John Clay

John Clay: Win means little but still meaningful to players

For everything they've gone through this season, they deserved a nice night.

After all, you think this season has been no fun for you, Kentucky football fan.

What about the players?

You think it is fun getting up in the morning and trudging off to practice after losing by 40 points to Vanderbilt?

You think it is easy when the crowds that come to watch you could fit inside Rupp Arena?

You think it's easy to go to class facing your classmates knowing what they're thinking, or even saying, after a 42-point loss at Arkansas in a game that was shortened by weather for more than a quarter?

You think it was fun to see your head coach fired because of what happened while you were on the field?

For all that, these players needed an enjoyable evening.

That's what they got on a Saturday Senior Night, the Cats ending the home campaign of what has been a difficult season with an easy 34-3 win over Samford.

It didn't really matter that once again the Commonwealth Stadium stands were mostly empty and that the opponent was from the Football Championship Subdivision It didn't really matter that it was just the second win in 11 games.

It was a win, the sweet taste of victory, for the first time since the Kent State game way back on Sept. 8.

Better yet, it was a win in the final home game of the season, the final home game of the Joker Phillips era.

At game's end, senior offensive linemen Larry Warford and Matt Smith carried Phillips off the field on their shoulders.

Taylor Wyndam, the senior defensive end, cooked up the idea. And Phillips fought the gesture at first, telling the players he didn't want the ride.

"He poured his heart and soul out into this program. He's a champion in our hearts. He means everything to us," said Warford. "We were going to force him to get on our shoulders because that's what he means to us."

As for Phillips himself, the head coach said afterward he was "numb to it all" that he knows it is "time to go" that he is confident he will coach somewhere again, that it has been a grind.

"I think I'm gonna sleep," he said, smiling.

So when he was going through his game-day routine, some asked, did he stop and think that this was his final home game?

"Not really," said the coach. "I didn't remember that I packed my black suit. I was like, 'Damn, I'm not going to a funeral."

This game was too happy, too joyful to be a funeral.

"To win feels great," said linebacker Avery Williamson. "It's been a long time since Kent (State)."

"It's been such a long time," said Warford. "I can't say how much I appreciate these young guys for going out to practice, for having good practices and for being willing to go out and that showed up in the game. That means everything to us right now."

Football is a hard enough game to play as is. Think of how hard it is to play when you're losing.

But this was a win, a win for the seniors, a win for the departing staff.

While trying to downplay the sentimental side, Phillips did admit it was a special scene in the locker room afterward, watching the seniors, the ones he came back to coach these final two games after being told he was being relieved of his duties at year's end.

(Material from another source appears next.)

{"formula": "4H-silicon carbide", "case": "vacancy on the Si sublattice, 4H, q = -2, S = 1, Si(k) site, approx. Cs point group", "xc": "HSE", "remark": "not fully relaxed", "total spin population on the C atoms [electrons]": 1.93, "total spin population on the Si atoms [electrons]": 0.07}
{"formula": "α-quartz silica", "sg": "P3221", "case": "complex of a Sn substitutional on Si and a C substitutional on O, q = +1, S = 1/2, approximately C1 symmetry", "xc": "r²SCAN on HSE06 geometries", "remark": "this charge is never the stable one", "total spin population on the C atoms [electrons]": 0.72, "total spin population on the O atoms [electrons]": 0.21, "total spin population on the Si atoms [electrons]": 0.04, "total spin population on the Sn atoms [electrons]": 0.02}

"This is a game of emotions, it is," he said. "You get to see the emotions come out. Many of them have only one game left they will put a uniform on. ... I'm glad I was able to experience it with the seniors, yes."

The season isn't over, of course. There is one more game.

There is still next Saturday at Tennessee, which got its big orange doors blown off 41-18 at Vanderbilt on Saturday night.

Surely the biggest win in Phillips' tenure was the win over Tennessee a year ago.

For Kentucky's players, a second straight season-ending win over the Vols would surely be twice as nice.